--- TEXT PASSAGE ---
=== Begin Enclosure ===

Fest Track On Sirk TV Film Review: IT’S WHAT’S INSIDE [Sundance Film Festival 2024 - Park City, Utah]
The conceptual structure of “It's What's Inside" [Midnight] plays very well in its attention to the idea of who people are. The McGuffin of the actual story is a little evasive in its actual practicality but is nonetheless effective without resorting to cliche, overwrought scenes. What it does do is place certain ideas of temptation, desire but also ambition and jealousy in an interesting cauldron and lets it bubble. Unlike "Saltburn" which was much more cruel in many ways, "Inside" shows people just unforseen with a bad consequence but hidden in a different arena of comeupannce and memory. The specific angle of this story is a group of friends reuniting the night before one of their own's wedding. This is not unlike a certain trigger point of say "Bodies Bodies Bodies". The difference is that, like many Midnight films at Sundance this year, it doesn't need to resort to simple blood and gore as far as the shock factor to make its concept effective. This is an interesting and welcome shift in many ways. Forbes (played by David Thompson) is the man supposedly with a plan, a reason for revenge, a texture of (would be) misguided memory and maybe a little jealousy. The use in specific montages of photo flashes of memories of what happened really is simple and yet ingenious and yet it only has to do with who is telling the story.

=== End Enclosure ===

--- AIM OF THE EXERCISE ---
Using the review of "It's What's Inside", answer these questions in short form.
1. What event are the friends reuniting the night before?
2. Which film does the review call much more cruel in many ways?
3. Who plays Forbes?

--- EXERCISE DATA ---
=== Begin Enclosure ===

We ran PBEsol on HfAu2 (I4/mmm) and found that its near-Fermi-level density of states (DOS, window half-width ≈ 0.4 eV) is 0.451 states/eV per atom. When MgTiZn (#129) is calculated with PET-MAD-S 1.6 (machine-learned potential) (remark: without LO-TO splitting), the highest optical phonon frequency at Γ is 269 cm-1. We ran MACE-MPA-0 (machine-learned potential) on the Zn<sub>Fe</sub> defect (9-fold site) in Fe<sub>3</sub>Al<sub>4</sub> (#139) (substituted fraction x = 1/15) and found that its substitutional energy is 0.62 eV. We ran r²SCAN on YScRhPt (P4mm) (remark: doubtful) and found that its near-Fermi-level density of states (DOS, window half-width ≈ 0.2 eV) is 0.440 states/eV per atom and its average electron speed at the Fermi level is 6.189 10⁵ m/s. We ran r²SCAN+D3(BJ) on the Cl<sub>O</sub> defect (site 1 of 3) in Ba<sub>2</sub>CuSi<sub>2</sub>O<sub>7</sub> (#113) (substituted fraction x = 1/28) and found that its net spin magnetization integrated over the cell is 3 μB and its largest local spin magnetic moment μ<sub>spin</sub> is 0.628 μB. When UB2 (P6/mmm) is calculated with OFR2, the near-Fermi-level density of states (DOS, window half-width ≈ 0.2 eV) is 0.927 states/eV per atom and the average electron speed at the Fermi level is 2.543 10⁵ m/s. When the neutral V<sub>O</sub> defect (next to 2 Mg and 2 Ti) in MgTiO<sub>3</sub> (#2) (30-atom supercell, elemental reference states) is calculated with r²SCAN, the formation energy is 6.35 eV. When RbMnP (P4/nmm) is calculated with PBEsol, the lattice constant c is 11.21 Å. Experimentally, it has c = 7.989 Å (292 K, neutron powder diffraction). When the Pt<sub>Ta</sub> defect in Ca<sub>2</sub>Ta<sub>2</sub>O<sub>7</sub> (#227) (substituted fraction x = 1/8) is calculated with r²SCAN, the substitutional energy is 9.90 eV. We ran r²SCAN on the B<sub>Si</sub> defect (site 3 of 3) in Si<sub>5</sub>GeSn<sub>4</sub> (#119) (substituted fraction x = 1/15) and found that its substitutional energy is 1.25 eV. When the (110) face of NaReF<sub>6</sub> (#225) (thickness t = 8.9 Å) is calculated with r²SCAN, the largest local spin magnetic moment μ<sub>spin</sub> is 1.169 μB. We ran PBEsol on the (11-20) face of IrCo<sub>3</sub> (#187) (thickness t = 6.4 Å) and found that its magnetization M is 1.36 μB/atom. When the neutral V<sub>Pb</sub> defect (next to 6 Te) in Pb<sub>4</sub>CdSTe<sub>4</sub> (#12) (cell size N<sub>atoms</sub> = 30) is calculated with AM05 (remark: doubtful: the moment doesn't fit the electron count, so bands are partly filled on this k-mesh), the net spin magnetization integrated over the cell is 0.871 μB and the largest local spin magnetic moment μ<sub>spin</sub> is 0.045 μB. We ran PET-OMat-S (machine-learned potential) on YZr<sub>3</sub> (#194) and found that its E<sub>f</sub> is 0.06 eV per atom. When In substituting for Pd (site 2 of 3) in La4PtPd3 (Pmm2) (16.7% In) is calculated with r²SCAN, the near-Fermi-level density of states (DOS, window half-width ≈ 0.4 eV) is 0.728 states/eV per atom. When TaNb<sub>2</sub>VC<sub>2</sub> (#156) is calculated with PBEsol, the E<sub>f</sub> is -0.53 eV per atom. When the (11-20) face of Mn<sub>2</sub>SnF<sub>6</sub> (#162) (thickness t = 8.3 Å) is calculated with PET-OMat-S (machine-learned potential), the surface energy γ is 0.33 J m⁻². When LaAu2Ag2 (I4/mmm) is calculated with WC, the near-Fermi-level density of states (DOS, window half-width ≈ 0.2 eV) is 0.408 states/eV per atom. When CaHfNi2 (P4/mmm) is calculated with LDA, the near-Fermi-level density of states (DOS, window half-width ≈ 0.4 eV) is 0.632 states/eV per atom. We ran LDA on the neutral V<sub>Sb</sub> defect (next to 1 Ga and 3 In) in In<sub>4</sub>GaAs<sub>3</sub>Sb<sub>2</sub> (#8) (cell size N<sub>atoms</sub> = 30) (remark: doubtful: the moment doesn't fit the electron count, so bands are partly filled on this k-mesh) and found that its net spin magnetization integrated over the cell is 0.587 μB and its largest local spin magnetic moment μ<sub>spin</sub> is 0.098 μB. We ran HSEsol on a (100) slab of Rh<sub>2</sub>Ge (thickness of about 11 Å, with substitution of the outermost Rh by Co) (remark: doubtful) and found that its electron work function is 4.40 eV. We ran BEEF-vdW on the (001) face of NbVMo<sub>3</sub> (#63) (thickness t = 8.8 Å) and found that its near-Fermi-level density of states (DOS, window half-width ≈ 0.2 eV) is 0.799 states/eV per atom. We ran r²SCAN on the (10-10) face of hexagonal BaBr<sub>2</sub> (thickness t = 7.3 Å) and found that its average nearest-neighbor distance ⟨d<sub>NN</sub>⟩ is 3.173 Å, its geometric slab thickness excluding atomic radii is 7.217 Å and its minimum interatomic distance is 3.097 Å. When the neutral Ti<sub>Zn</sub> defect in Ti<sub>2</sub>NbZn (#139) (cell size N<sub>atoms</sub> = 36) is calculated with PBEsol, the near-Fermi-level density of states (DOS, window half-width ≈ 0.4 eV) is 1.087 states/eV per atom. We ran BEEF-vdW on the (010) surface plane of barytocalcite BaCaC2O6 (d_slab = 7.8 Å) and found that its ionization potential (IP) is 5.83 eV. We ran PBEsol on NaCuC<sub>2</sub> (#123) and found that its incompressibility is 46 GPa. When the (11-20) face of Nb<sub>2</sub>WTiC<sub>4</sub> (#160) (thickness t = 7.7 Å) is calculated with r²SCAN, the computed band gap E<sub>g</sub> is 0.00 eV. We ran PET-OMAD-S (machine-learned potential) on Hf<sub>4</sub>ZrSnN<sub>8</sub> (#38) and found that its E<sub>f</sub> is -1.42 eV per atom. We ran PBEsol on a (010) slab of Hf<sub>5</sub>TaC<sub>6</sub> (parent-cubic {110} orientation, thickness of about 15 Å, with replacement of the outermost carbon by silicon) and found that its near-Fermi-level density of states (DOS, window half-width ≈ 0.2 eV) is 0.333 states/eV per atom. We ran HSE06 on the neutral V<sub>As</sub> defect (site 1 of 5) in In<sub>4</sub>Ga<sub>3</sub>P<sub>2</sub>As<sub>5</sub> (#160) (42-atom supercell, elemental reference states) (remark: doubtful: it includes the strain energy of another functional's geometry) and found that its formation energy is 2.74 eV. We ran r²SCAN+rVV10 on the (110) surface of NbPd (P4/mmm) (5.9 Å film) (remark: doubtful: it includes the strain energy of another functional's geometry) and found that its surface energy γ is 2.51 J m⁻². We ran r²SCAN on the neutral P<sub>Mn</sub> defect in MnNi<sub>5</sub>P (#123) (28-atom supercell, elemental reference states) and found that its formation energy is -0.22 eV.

=== End Enclosure ===

--- EXERCISE RESULT ---
1. The wedding of one of their own.
2. "Saltburn".
3. David Thompson.